**Assigned task:** Write out the listing below exactly, beginning at its first line and ending with the line that contains "Ga$_5$PAs$_3$Sb & R3m".

= Beginning of Section =

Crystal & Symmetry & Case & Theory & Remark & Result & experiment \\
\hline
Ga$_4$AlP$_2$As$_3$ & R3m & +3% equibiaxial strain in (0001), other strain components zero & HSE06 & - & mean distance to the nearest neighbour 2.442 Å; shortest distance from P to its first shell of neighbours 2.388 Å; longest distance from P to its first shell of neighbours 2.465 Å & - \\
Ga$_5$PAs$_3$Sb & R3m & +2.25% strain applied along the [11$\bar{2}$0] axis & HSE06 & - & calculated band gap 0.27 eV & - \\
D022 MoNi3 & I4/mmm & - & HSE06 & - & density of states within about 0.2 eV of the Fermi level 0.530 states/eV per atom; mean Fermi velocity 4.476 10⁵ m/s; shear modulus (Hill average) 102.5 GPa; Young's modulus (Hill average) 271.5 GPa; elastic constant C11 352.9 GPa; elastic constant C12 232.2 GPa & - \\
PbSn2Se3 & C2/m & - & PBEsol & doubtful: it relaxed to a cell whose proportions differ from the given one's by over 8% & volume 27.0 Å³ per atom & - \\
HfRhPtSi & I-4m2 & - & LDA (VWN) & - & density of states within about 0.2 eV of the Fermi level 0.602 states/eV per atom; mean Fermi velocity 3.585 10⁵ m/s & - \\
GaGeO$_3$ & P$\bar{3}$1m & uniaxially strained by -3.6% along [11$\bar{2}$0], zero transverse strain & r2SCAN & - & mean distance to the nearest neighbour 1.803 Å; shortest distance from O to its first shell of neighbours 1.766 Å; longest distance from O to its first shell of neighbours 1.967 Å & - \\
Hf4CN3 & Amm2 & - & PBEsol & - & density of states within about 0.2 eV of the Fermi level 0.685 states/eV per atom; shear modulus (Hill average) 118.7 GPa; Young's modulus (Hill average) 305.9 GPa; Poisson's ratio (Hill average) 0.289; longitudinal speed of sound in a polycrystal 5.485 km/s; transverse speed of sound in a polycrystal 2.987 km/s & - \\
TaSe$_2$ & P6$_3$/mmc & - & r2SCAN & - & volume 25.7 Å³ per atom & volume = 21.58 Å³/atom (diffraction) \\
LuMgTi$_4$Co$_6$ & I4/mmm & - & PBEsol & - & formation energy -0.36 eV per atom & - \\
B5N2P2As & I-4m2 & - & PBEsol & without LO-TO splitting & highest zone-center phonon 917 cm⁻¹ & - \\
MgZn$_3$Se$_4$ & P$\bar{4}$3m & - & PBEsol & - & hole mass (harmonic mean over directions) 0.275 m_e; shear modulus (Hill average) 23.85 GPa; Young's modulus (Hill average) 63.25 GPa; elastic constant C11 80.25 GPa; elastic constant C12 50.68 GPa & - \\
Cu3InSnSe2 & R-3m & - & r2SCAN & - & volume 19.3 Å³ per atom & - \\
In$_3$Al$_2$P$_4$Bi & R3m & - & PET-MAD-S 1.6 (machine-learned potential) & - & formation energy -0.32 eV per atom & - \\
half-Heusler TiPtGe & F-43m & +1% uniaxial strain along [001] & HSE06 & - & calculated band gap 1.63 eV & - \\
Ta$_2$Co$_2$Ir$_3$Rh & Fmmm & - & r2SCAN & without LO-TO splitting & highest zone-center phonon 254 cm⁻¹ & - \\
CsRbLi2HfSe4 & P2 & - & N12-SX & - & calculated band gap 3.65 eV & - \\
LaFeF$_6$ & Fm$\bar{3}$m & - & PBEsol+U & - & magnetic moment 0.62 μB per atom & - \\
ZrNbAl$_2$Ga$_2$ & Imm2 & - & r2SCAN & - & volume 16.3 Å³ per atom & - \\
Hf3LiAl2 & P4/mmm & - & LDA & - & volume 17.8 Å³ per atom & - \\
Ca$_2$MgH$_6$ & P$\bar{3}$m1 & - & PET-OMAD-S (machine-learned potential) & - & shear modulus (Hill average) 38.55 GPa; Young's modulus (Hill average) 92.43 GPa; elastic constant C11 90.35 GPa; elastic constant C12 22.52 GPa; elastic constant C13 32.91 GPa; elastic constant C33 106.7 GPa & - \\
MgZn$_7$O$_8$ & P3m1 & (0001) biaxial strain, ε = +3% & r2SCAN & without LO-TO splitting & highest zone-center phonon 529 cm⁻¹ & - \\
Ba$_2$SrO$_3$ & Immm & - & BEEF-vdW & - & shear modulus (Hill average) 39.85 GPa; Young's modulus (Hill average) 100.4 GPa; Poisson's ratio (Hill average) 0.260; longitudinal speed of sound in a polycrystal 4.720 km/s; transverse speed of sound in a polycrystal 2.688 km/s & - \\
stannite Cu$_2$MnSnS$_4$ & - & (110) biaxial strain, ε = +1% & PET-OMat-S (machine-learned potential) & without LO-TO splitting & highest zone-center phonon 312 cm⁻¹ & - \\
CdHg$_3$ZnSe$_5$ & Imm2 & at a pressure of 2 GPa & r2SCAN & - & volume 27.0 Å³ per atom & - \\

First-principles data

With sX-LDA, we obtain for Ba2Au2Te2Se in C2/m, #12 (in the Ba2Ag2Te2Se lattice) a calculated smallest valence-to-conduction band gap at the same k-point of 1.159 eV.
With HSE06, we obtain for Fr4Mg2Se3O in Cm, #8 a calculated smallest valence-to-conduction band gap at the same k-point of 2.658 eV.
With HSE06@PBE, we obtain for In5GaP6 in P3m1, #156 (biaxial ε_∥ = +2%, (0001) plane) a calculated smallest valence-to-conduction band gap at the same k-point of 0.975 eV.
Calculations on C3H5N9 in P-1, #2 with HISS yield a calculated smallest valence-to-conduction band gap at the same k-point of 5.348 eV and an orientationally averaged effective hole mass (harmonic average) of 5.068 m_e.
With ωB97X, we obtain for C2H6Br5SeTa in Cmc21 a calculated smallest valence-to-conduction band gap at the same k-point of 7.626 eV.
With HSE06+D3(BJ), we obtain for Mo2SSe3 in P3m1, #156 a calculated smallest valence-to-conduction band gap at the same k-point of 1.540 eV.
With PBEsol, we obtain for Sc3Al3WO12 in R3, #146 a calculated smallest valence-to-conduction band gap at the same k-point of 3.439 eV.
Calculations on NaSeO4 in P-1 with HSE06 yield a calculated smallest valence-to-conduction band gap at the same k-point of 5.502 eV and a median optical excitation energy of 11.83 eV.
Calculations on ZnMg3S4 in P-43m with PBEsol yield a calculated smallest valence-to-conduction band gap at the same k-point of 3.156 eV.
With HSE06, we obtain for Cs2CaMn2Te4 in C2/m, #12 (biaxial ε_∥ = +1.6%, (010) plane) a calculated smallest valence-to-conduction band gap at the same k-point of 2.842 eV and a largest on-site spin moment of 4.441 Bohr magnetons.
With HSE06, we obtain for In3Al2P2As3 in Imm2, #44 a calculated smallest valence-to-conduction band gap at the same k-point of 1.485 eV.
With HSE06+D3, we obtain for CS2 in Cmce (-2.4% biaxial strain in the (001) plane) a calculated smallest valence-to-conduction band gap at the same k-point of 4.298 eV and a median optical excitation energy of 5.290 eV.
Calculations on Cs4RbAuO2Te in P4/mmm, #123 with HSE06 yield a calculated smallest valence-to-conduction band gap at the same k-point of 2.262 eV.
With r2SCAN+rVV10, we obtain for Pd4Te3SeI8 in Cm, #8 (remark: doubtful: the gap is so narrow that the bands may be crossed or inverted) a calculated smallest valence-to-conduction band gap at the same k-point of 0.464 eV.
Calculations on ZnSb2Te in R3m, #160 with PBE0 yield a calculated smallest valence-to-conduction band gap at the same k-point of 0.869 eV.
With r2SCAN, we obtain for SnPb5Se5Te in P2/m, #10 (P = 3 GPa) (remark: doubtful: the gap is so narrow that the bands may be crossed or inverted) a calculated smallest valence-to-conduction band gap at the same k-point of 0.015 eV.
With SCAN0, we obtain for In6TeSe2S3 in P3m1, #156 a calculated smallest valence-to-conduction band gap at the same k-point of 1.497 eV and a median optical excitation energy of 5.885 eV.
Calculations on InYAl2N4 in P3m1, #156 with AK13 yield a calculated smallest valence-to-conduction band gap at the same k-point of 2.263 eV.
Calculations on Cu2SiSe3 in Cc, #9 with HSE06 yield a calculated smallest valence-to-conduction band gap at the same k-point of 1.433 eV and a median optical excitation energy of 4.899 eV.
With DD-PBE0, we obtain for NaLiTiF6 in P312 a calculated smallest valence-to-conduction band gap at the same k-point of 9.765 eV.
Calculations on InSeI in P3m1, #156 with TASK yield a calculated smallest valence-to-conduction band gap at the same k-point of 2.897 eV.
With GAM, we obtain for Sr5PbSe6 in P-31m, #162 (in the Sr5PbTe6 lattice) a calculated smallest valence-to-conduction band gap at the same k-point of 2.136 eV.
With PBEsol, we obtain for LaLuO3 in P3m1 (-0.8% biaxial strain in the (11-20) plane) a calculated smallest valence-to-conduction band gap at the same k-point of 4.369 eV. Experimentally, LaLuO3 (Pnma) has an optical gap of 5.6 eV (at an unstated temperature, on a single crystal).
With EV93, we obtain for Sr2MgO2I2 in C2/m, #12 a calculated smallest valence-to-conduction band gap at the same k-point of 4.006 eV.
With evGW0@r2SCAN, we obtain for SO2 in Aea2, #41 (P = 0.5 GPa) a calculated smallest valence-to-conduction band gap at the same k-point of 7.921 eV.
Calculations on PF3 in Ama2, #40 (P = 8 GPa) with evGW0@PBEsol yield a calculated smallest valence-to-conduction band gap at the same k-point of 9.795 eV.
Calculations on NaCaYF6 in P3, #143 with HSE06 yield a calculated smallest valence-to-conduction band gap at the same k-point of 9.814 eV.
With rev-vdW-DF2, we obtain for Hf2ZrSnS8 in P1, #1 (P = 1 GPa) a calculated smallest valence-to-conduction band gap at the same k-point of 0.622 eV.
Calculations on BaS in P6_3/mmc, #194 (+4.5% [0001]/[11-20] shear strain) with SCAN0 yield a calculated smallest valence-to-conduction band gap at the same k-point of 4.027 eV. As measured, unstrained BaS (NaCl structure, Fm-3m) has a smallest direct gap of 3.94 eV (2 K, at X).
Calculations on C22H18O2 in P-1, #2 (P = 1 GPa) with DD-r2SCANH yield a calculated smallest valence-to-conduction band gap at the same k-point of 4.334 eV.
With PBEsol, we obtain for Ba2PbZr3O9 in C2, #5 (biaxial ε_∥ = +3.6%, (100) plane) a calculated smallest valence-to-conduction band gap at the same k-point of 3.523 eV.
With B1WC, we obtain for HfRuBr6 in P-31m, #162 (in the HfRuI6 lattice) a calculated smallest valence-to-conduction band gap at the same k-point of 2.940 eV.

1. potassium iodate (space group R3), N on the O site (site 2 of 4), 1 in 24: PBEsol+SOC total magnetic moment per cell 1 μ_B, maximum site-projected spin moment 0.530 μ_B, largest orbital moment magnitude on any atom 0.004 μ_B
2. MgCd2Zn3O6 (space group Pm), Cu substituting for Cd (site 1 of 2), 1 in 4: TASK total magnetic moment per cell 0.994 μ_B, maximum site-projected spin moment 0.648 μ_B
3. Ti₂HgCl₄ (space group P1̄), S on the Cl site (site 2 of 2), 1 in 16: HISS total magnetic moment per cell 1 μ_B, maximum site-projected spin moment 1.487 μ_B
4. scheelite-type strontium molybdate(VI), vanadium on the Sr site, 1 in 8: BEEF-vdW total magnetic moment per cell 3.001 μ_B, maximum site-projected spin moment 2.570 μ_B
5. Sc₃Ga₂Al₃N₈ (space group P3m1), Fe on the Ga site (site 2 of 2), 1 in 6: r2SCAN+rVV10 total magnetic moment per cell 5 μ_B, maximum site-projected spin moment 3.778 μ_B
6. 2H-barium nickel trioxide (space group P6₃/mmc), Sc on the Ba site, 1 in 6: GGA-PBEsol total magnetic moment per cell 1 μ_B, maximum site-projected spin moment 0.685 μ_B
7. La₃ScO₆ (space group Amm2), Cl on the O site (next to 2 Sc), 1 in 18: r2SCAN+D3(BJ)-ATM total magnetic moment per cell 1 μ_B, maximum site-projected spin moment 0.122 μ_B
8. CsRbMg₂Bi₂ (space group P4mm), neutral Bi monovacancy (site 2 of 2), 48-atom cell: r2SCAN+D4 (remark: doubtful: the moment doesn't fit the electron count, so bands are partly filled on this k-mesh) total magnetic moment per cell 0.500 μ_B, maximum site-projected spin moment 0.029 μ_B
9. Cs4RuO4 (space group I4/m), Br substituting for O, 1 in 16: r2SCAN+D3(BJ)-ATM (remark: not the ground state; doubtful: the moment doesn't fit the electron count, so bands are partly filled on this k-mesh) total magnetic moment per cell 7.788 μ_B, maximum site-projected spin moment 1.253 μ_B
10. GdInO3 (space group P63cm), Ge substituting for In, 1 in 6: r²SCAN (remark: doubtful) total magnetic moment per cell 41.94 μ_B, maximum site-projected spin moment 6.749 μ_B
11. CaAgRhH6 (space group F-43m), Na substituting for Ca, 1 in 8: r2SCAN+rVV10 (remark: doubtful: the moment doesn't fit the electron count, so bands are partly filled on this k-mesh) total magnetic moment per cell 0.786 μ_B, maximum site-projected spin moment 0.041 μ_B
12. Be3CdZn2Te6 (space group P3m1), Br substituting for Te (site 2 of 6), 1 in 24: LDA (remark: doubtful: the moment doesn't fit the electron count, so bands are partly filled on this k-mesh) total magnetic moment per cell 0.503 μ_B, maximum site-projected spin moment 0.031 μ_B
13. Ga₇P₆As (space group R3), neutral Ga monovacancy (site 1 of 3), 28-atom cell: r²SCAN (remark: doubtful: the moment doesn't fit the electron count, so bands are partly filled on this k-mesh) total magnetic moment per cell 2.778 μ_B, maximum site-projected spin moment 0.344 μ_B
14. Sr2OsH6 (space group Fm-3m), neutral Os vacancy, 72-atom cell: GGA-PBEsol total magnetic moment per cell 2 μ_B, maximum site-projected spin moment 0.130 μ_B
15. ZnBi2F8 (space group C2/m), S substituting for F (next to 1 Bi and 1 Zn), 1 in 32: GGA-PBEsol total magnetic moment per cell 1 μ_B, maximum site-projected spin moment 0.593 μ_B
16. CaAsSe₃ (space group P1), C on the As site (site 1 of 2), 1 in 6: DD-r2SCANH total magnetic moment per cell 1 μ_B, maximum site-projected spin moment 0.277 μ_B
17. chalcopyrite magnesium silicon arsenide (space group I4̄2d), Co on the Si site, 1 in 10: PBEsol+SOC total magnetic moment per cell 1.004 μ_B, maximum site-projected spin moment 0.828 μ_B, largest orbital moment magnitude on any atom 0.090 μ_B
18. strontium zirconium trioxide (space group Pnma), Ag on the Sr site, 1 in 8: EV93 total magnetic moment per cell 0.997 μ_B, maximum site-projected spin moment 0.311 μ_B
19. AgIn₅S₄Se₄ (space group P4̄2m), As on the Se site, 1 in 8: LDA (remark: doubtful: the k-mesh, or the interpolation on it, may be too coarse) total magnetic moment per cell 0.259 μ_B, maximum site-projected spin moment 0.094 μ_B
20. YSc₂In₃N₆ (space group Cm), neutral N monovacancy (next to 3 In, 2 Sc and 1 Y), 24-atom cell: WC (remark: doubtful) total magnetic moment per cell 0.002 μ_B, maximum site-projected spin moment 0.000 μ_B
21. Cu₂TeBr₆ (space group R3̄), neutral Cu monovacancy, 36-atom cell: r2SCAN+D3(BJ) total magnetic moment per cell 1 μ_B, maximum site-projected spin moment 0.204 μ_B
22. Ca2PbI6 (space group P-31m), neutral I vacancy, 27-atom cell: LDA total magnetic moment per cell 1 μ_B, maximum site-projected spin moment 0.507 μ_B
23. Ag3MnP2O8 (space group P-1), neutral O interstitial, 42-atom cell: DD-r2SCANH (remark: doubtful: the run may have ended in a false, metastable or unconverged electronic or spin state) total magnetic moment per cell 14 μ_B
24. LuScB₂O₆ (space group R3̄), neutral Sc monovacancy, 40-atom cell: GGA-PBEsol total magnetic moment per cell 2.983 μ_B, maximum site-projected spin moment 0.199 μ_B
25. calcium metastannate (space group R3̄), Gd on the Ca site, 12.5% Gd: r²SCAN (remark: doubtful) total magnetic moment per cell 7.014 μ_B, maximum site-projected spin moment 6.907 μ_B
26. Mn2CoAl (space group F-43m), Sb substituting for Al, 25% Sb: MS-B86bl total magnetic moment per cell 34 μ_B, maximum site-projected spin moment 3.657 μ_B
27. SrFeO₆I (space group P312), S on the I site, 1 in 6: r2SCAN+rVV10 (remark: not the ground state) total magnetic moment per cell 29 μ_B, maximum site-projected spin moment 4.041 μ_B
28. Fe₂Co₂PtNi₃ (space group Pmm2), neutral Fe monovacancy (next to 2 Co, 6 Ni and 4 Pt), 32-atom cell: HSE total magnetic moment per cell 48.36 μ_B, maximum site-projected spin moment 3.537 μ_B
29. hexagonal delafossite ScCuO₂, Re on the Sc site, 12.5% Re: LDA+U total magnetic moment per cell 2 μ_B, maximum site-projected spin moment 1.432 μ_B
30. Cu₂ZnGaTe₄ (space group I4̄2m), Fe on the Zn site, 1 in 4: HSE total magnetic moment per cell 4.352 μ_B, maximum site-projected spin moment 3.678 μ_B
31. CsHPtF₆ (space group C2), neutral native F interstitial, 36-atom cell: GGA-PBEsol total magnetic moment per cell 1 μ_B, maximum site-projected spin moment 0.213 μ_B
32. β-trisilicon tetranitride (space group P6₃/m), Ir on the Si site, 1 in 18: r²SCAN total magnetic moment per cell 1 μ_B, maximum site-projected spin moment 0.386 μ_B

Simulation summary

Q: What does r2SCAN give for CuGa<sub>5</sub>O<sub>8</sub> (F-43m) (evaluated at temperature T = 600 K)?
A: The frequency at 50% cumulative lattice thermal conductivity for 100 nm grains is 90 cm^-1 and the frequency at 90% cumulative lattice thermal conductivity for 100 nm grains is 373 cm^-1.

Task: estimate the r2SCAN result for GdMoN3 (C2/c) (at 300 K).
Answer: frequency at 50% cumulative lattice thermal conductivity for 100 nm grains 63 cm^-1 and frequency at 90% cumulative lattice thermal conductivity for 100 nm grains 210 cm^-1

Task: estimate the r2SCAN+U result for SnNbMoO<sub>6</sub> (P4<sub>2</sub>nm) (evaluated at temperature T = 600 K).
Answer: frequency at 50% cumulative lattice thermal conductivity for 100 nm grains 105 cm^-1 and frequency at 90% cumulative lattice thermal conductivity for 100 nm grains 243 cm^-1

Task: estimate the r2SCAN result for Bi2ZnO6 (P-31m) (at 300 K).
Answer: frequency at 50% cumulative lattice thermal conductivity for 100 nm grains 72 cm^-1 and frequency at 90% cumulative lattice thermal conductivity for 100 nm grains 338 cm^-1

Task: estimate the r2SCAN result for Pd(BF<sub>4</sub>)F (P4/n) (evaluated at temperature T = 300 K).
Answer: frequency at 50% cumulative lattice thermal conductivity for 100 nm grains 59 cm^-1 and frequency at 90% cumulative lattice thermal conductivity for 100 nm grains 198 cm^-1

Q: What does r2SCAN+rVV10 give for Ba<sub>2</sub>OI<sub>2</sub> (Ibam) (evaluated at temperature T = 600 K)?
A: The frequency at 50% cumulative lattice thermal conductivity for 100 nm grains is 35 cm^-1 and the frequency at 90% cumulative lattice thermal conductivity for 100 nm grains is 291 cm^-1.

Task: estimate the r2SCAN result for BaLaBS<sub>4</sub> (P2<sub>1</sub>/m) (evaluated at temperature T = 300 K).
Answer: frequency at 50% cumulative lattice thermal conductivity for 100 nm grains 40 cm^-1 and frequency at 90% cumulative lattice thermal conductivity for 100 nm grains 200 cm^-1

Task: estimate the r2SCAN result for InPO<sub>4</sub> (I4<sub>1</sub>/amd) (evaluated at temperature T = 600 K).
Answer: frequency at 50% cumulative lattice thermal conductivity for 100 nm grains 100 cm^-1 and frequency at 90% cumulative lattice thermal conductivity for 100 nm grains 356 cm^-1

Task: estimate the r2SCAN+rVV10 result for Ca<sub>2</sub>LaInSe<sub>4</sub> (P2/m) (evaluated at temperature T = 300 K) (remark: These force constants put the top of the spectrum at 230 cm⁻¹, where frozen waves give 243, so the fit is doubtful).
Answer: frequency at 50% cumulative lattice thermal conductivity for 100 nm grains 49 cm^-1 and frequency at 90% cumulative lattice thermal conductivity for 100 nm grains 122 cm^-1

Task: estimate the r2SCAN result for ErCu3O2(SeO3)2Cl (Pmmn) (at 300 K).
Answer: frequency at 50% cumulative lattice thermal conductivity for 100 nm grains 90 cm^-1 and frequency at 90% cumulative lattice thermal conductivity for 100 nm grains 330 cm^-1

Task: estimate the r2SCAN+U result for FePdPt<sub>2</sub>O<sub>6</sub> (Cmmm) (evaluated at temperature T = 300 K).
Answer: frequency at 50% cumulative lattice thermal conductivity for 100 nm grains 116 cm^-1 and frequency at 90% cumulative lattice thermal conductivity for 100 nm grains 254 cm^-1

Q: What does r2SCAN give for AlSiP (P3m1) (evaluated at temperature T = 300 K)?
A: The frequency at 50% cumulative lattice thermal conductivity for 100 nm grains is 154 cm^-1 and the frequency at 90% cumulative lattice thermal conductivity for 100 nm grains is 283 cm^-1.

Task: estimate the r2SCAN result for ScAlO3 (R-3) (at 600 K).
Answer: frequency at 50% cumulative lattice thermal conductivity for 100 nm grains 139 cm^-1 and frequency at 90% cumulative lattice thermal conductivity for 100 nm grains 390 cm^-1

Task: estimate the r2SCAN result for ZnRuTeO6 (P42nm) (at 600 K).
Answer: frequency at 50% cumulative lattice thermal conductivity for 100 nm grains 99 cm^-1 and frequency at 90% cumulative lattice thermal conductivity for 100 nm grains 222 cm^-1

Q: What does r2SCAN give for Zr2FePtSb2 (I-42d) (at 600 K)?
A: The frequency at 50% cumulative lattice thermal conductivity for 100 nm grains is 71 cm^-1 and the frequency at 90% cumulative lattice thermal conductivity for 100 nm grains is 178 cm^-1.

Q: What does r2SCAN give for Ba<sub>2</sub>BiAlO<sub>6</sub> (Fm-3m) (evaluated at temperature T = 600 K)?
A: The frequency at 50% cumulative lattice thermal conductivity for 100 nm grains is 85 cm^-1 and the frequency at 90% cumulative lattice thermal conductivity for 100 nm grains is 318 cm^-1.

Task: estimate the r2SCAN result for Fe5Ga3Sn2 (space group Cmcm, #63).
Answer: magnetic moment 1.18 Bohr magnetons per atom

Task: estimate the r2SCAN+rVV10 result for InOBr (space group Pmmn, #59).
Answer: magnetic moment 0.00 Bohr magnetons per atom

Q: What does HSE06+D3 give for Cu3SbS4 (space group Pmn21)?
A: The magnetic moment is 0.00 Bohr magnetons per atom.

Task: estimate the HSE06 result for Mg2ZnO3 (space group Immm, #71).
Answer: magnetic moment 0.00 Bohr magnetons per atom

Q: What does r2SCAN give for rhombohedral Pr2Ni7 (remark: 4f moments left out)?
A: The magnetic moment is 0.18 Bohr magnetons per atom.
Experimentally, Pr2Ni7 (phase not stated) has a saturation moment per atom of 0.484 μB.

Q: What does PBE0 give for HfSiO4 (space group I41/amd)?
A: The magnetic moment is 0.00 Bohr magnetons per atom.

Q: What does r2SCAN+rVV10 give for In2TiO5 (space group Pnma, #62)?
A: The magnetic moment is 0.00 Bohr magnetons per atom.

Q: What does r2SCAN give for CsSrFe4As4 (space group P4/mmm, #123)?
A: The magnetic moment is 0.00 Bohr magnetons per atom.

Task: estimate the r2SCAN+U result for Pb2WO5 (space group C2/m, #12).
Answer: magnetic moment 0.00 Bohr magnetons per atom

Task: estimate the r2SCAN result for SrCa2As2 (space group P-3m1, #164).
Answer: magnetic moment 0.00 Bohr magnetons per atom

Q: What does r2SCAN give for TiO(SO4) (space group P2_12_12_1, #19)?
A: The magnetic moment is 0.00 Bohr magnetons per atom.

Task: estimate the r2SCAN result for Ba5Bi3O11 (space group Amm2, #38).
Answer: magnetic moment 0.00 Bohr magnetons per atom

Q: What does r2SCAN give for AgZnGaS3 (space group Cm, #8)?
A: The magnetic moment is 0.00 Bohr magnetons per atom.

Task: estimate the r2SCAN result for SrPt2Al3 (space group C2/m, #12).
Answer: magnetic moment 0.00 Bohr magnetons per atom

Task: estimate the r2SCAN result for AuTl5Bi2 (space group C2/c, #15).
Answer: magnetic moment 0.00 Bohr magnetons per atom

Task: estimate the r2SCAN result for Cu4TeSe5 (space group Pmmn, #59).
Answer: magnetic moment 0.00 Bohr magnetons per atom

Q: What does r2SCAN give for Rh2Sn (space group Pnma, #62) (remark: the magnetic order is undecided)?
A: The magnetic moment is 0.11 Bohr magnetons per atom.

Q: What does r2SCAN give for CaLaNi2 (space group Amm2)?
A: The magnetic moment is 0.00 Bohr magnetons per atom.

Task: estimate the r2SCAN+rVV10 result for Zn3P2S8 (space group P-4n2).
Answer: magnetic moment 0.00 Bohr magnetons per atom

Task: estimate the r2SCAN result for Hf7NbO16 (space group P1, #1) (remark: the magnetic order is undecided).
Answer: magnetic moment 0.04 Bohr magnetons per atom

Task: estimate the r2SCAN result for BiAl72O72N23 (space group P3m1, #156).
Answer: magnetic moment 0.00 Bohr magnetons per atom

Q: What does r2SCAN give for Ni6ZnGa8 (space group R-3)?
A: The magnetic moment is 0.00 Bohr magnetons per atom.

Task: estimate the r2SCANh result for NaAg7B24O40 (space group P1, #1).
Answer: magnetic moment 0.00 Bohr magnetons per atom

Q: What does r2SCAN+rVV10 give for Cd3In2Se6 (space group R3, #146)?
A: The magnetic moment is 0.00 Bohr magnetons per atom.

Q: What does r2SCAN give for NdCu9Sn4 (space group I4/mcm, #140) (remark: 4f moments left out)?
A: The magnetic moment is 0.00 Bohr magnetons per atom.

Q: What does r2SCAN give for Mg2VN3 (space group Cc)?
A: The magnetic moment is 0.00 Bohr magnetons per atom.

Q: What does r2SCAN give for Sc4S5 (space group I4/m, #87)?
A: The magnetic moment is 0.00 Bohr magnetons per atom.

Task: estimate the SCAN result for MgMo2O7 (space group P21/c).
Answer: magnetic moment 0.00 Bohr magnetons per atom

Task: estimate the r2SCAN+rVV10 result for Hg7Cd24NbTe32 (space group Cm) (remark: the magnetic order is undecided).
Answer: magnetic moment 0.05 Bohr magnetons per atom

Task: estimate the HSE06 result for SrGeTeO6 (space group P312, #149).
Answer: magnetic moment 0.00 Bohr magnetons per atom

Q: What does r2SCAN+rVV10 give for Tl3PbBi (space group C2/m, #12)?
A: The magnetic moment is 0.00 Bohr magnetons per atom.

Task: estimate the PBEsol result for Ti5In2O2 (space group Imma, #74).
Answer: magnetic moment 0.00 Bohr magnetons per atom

= End of Section =

**Exercise result:**
Crystal & Symmetry & Case & Theory & Remark & Result & experiment \\
\hline
Ga$_4$AlP$_2$As$_3$ & R3m & +3% equibiaxial strain in (0001), other strain components zero & HSE06 & - & mean distance to the nearest neighbour 2.442 Å; shortest distance from P to its first shell of neighbours 2.388 Å; longest distance from P to its first shell of neighbours 2.465 Å & - \\
Ga$_5$PAs$_3$Sb & R3m & +2.25% strain applied along the [11$\bar{2}$0] axis & HSE06 & - & calculated band gap 0.27 eV & - \\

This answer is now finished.